Fischer, Stefan; Fankhauser, Peter; Teich, Elke

Multi-word expressions and language efficiency: an information-theoretic account

DGfS Computerlinguistik Postersession, Köln, 2023.

Multi-word expressions (MWEs) are a cornerstone in conventionalized language use and vital for the perceived fluency of a message (Fillmore 1979). From a processing perspective, MWEs seem to have an advantage over arbitrary word sequences due to highly predictable transitions from one word to the next, or they may be perceived as wholes (see e.g. Siyanova-Chanturia et al. 2017). The emergence and use of specific MWEs is typically context-dependent and register-specific. In our work, we investigate MWEs in the scientific domain from a diachronic perspective, asking what is the contribution of MWEs in the development of “scientific language” (here: English)? We assume that over time scientific English develops an optimal code for scientific expert communication characterized by high information density (Halliday 2004; Teich et al. 2021).
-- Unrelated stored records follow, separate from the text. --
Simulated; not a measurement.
{"formula": "Sr3ScIn12", "space_group": "P4/mmm", "property": "plasma frequency and Fermi velocity", "method": {"name": "r²SCAN", "program": "The DFT code and BoltzTraP2 26.3.1", "known_error": "In our tests on 28 metals, its plasma frequencies missed the measured ones by 13% in the median and were mostly too high, most of all in the magnets Fe and FeSn, at 1.7 and 2.6 times the measured."}, "notes": ["BoltzTraP2 interpolated the bands from 2205 irreducible k-points. The sums over the Fermi surface are at 300 K, without spin–orbit coupling. The plasma frequency is Drude's, unscreened. All electrons are taken to have one mean free path λ, which isn't calculated. Correlations that make electrons heavier are left out."], "structure": {"cell": {"a": 4.75, "c": 18.924}, "sites": [["Sr", "1a", 0, 0, 0], ["Sr", "2g", 0, 0, 0.2613], ["Sc", "1b", 0, 0, 0.5], ["In", "1c", 0.5, 0.5, 0], ["In", "1d", 0.5, 0.5, 0.5], ["In", "2h", 0.5, 0.5, 0.2517], ["In", "4i", 0, 0.5, 0.1299], ["In", "4i", 0, 0.5, 0.3882]], "relaxed_in": "r²SCAN", "starting_structure": "a calculated one from the Alexandria database"}, "values": {"plasma_frequency_eV": 5.34, "rms_fermi_velocity_1e5_m_per_s": 7.99, "resistivity_times_mean_free_path_1e-16_ohm_m2": 14.7, "lowest_plasma_frequency_eV": 4.97, "highest_plasma_frequency_eV": 5.52, "resistivity_times_mean_free_path_along_best_axis_1e-16_ohm_m2": 13.9, "resistivity_times_mean_free_path_along_worst_axis_1e-16_ohm_m2": 16.5}, "ground_state": {"method": "r²SCAN", "program": "dft", "energy_above_hull_meV_per_atom": 80, "magnetic_order": "none"}, "notes_on_the_results": {"notes": ["The plasma frequency is 5.52 eV in the ab plane and 4.97 along c, with a root mean square of 5.34. On their own k-mesh, these sums have 0.46 states per eV and atom at the Fermi level.", "The resistivity times λ is 13.9 × 10⁻¹⁶ Ω m² in the ab plane and 16.5 along c, with a harmonic mean of 14.7."]}, "run_times": {"this_property": ["r²SCAN single point with band energies, 12 runs (16 atoms, 144 k-points): from 7 s (bands at 30 k-points) to 2.0 min (bands at 320 k-points) on 16 vCPUs, summing to 12 min.", "BoltzTraP2, band interpolation and Boltzmann transport, 6 runs (16 atoms): from 4 s (9 bands, 30 irreducible k-points) to 55 s (11 bands, 2,205 irreducible k-points) on 4 vCPUs, summing to 1.7 min.", "Together these used 3.4 vCPU-hours."]}}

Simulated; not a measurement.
{"series": "Local modes of C_i–C_i in 4H-SiC, by charge", "what_changes": "the charge", "about": "These values are gathered from the members' own records, and the series may have further members that aren't given here. A pair of members is compared in the methods that have both. The methods disagree on it if two put it in opposite orders, each by more than any stated margin, and it's otherwise too close to tell if one is within that margin. Signs are counted likewise. A percentage is null where the mean size is within the margin. Agreement between methods doesn't show that they're right.", "quantities": [{"quantity": "the harmonic wavenumber of the highest local vibrational mode of the defect's light atoms and their neighbours, in cm⁻¹", "methods_and_checks": ["Plane-wave PAW DFT in VASP, by finite displacements, in cells of 64 to 224 sites. Each method relaxes the defect itself, on one fixed lattice. A mode counts as local only outside the host's phonon bands, so a defect with none may still vibrate faster than one whose mode lies in a gap between them. Another method's value is for the mode that is highest in r²SCAN, though it may not be that method's own highest. It's r²SCAN's value times their ratio, which may be from a smaller cell or fewer k-points. A small v is a vacancy. For modes of heavier atoms, r²SCAN passed a check against 45 measured lines in semiconductors, with none in an oxide. It found no mode for one. Its harmonic values of the rest were 2.0% off on average and 9% at worst, and its changes between defects in one host were 8% off, with the right sign in 269 of the 270 that were over 3%. HSE06 was about 2% off, and PBEsol and RPBE 3 to 4% too low."], "members": [{"member": "0", "note": "In r²SCAN it lies 68% above the host's phonon bands. The light atom with the largest share is C (62%), which is nearest to C at 1.35 Å and C at 1.42 Å.", "r²SCAN": 1604.0, "HSE06": 1636.0, "PBEsol": 1583.0, "RPBE": 1577.0}, {"member": "+2", "note": "In r²SCAN it lies 92% above the host's phonon bands. The light atom with the largest share is C (62%), which is nearest to C at 1.29 Å and C at 1.36 Å.", "r²SCAN": 1834.0, "HSE06": 1902.0, "PBEsol": 1800.0, "RPBE": 1788.0}], "agreement": {"margin": 10.0, "all methods": {"on_each_member's_sign": {"agree": 2, "disagree": 0}, "on_each_pair's_order": {"agree": 1, "disagree": 0}}, "HSE06 against r²SCAN": {"on_each_member's_sign": {"agree": 2, "disagree": 0}, "on_each_pair's_order": {"agree": 1, "disagree": 0}, "mean_difference": 50.0, "mean_absolute_difference_as_percent_of_the_mean_size": 2.9, "mean_absolute_difference_in_changes_between_members_as_percent_of_their_mean_size": 15.7}, "PBEsol against r²SCAN": {"on_each_member's_sign": {"agree": 2, "disagree": 0}, "on_each_pair's_order": {"agree": 1, "disagree": 0}, "mean_difference": -27.5, "mean_absolute_difference_as_percent_of_the_mean_size": 1.6, "mean_absolute_difference_in_changes_between_members_as_percent_of_their_mean_size": 5.7}, "RPBE against r²SCAN": {"on_each_member's_sign": {"agree": 2, "disagree": 0}, "on_each_pair's_order": {"agree": 1, "disagree": 0}, "mean_difference": -36.5, "mean_absolute_difference_as_percent_of_the_mean_size": 2.1, "mean_absolute_difference_in_changes_between_members_as_percent_of_their_mean_size": 8.3}}}]}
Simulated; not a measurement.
{"formula": "Ba2AgTe4", "space_group": "P-4m2", "property": "Bader charges", "method": {"name": "r²SCAN+rVV10, with Bader's analysis of the density", "program": "our DFT code", "known_error": "In our tests on over 100 crystals, our DFT code's and VASP's mean charges of an element differed by 0.01 e in the median, and by about 0.3 e at most, in perchlorates, where our DFT code's match a calculation with all the electrons."}, "notes": ["Sites are numbered by element in the order of the structure's list, and are given only where an element's atoms differ by 0.05 e or more.", "A Bader charge is not an oxidation state: in a salt it's usually smaller, and in an alloy it also counts how the atoms share the space.", "Our own script averages the atoms' charges, and gives any maximum of the density on a bond between two like atoms of a non-metal or metalloid to those atoms.", "Electrons between the atoms, as in an electride, count as an atom's unless the density has a maximum there.", "The values leave out spin–orbit coupling."], "structure": {"cell": {"a": 4.604, "c": 11.229}, "sites": [["Ag", "1a", 0, 0, 0], ["Ba", "2g", 0, 0.5, 0.2443], ["Te", "1c", 0.5, 0.5, 0.5], ["Te", "1d", 0, 0, 0.5], ["Te", "2g", 0, 0.5, 0.8571]], "relaxed_in": "r²SCAN+rVV10", "starting_structure": "a calculated one from the Alexandria database"}, "values": {"mean_charges_e": {"Ag": 0.0, "Ba": 1.37, "Te": -0.68}, "charges_of_unlike_sites_e": {"Te1": -0.42, "Te2": -0.43, "Te3": -0.94}, "mean_basin_volumes_Å3": {"Ag": 22.3, "Ba": 27.3, "Te": 40.3}}, "ground_state": {"method": "r²SCAN+rVV10", "program": "our DFT code", "energy_above_hull_meV_per_atom": 29, "magnetic_order": "none"}, "notes_on_the_results": {"notes": ["The remaining notes are on the crystal's structure and ground state.", "Spin–orbit coupling takes the ground state's density of states at the Fermi level from 0.40 to 0.31 per eV per atom."]}, "run_times": {"this_property": ["Our DFT code, r²SCAN+rVV10 single point with Bader charges (7 atoms, 384 k-points): 30 s on 4 vCPUs (AMD EPYC)."]}}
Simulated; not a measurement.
{"formula": "ScMg2Zr", "space_group": "P4mm", "property": "orbital make-up of the electronic states", "method": {"name": "r²SCAN, with Löwdin's projections of the states", "program": "our DFT code", "known_error": "In our tests on 61 crystals, our DFT code and VASP agreed within 0.05 eV on a centre and 1 point on a share nine times in ten, but another choice of orbitals often changes a share by 10 to 60% of itself, and typically moves a centre by 0.1 eV, or by 0.3 for an early metal's d and 0.7 for a metal's p."}, "notes": ["Our DFT code projects the states on free atoms' orbitals, made orthogonal by Löwdin's method, and our own script averages over energy, so counts and shares are approximate.", "A shell's centre is the mean energy of the middle 80% of its filled states, over all its element's atoms, and its marks are the means around their 10% and 90% points. Its count includes its share of the bonds, so a formally empty shell has one too.", "Energies are from the Fermi level, and states are counted down to −17 eV. A shell may have gaps between its marks, so its centre is a mean and needn't be a level. Weight in a distant band can pull a mark far out, and the centre too.", "Densities of states are of both spins, and are converged to about 5%, except beside narrow peaks and in dips. Those at the Fermi level are averaged over about 0.1 eV, so beside a steep edge they take in its tail.", "The d shell of Sc is wide enough to take in part of the neighbours' states, so its weight in the filled states and at the Fermi level can be too high."], "caution": "Some of these results are doubtful; see the notes after them.", "structure": {"cell": {"a": 3.242, "c": 8.81}, "sites": [["Sc", "1a", 0, 0, 0], ["Mg", "1a", 0, 0, 0.4974], ["Mg", "1b", 0.5, 0.5, 0.7377], ["Zr", "1b", 0.5, 0.5, 0.2418]], "relaxed_in": "r²SCAN", "starting_structure": "a calculated one from the Alexandria database"}, "values": {"filled_shells": {"Sc 3d": {"electrons_per_atom": 1.9, "centre_eV": -0.9, "lower_mark_eV": -2.1, "upper_mark_eV": -0.2}, "Zr 4d": {"electrons_per_atom": 3.4, "centre_eV": -1.05, "lower_mark_eV": -2.4, "upper_mark_eV": -0.3}}, "states_at_the_fermi_level_per_eV_per_atom": 0.39, "mean_states_per_eV_per_atom_in_ranges_from_the_fermi_level": {"−1.5 to 0 eV": 0.95, "−0.3 to 0 eV": 0.64, "0 to 0.3 eV": 0.33, "0 to 1.5 eV": 0.74}, "shares_at_the_fermi_level_percent": {"Sc 3d": 31, "Zr 4d": 28, "the rest": 40}, "states_at_the_fermi_level_per_eV_per_atom_of_its_element": {"Sc 3d": 0.49, "Zr 4d": 0.44}}, "ground_state": {"method": "r²SCAN", "program": "our DFT code", "energy_above_hull_meV_per_atom": 0, "magnetic_order": "none"}, "notes_on_the_results": {"notes": ["Within 1.5 eV of the Fermi level the density of states, per eV and atom and averaged over about 0.1 eV, is highest (1.50) at −0.55 eV. It stays above half of that from −1.33 to −0.18 eV. Within 1.5 eV of the Fermi level it is lowest (0.28) at +0.30 eV.", "The rest of the states lies in shells that aren't named, such as most elements' outer s, or in no orbital, as between the atoms. At the Fermi level it is so large that the named shells are a poor description. Most metals' empty p shells aren't projected on, so their neighbours' counts and shares take in part of that weight."]}, "run_times": {"this_property": ["Our DFT code, r²SCAN single point with density of states (4 atoms, 484 k-points, 3,200-point k-mesh for the density of states): 29 s on 4 vCPUs (AMD EPYC)."]}}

Using a large diachronic corpus of English scientific texts (Fischer et al. 2020), we work in a data-driven fashion using various established word association measures (e.g. log-likelihood, PMI) to identify and classify MWEs by time periods (e.g. 50-year periods). In a complementary step, we account for the environments of words using selected computational language models (statistical models, embeddings; cf. Fankhauser & Kupietz 2022). On this basis, we then analyse the informational characteristics of MWEs diachronically: The more conventionalized an MWE becomes, the lower its surprisal (higher predictability of the MWE) and the lower the uncertainty about an upcoming word within the MWE (entropy). We expect to see that while specific MWEs come and go over time, during their life cycles they will exhibit surprisal/entropy reduction, thus contributing to language efficiency.